MODEL IDheygen:avatar@5

live

HeyGen Avatar V

by HeyGenMay 4, 2026

HeyGen Avatar V is an avatar video generation model for talking digital twins and other eligible registered avatar looks. It improves identity preservation, lip sync accuracy, facial expressiveness, and motion coherence across angle changes, scene changes, and long-form videos, making it well suited to presenter, training, and localization workflows where avatar stability matters.

Driving the avatar: text to speech or your own audio

How to choose between Avatar V's two input modes: generate the voice from a script, or drive the avatar with your own recorded audio.

Introduction

Avatar V can be driven two ways: you write a script and the model speaks it (text-to-speech), or you provide your own audio file and the model lip-syncs the avatar to it. You pick one or the other, not both. The choice changes everything downstream, from which parameters are available to how fast you can iterate.

This is Avatar V. One brief becomes a video presenter that speaks your script, in any voice, on any background, in any language.

{
  "taskType": "videoInference",
  "taskUUID": "a1b2c3d4-e5f6-7890-abcd-ef1234567890",
  "model": "heygen:avatar@5",
  "inputs": {
    "avatar": "man_casual_young_adult"

## WHAT IS BEING ASKED
Using the HeyGen Avatar V page, answer these short questions.
1. What model ID is given for HeyGen Avatar V?
2. In which three kinds of workflows is the model said to be well suited?
3. What value does the code give for "taskType"?

## DATASET CONTENT
First-principles data

| Formula | Symmetry | System | Method | Result |
|---|---|---|---|---|
| Mo2W2Ir2PtAg | Pmm2 | 1 + 1 superlattice | PBEsol | formation energy -0.10 eV per atom |
| RhIrCr2Nb4 | P4/mmm | 1/1 SL | MACE-MPA-0 (machine-learned potential) | shear modulus (Hill average) 49.87 GPa; Young's modulus (Hill average) 139.4 GPa; elastic constant C11 287.2 GPa; elastic constant C12 182.5 GPa; elastic constant C13 204.2 GPa; elastic constant C33 296.0 GPa |
| Ga6CdLiCa2 | P-4m2 | 1/1 SL | PET-MAD-S 1.6 (machine-learned potential) | bulk modulus 53 GPa |
| BiGaInCoLa | Pmm2 | 2/2 SL | HSE06 | density of states within about 0.4 eV of the Fermi level 0.454 states/eV per atom |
transition-state theory on r2SCAN+rVV10 run on methylated amorphous SiO2 with 2.8 Si-CH3/nm² and 1.4 OH/nm² (model of SiOCH), hexanethiol adsorbed, slab cell with a surface area of 1.45 nm² (remark: not checked against measurements; one patch of a glass that a learned potential made; the slab may have a lower form) finished: Arrhenius desorption activation energy of the intact molecule at 250 °C = 0.75 eV, log10(ν_des / s⁻¹) for desorption of the intact molecule at 250 °C = 17.7, lg(k_des/s⁻¹), molecular desorption, T = 150 °C = 8.7, lg(k_des/s⁻¹), molecular desorption, T = 250 °C = 10.4, lg(k_des/s⁻¹), molecular desorption, T = 350 °C = 11.6, lg(k_des/s⁻¹), molecular desorption, T = 450 °C = 12.4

## SOLUTION TO THIS EXERCISE
1. heygen:avatar@5
2. Presenter, training, and localization workflows.
3. videoInference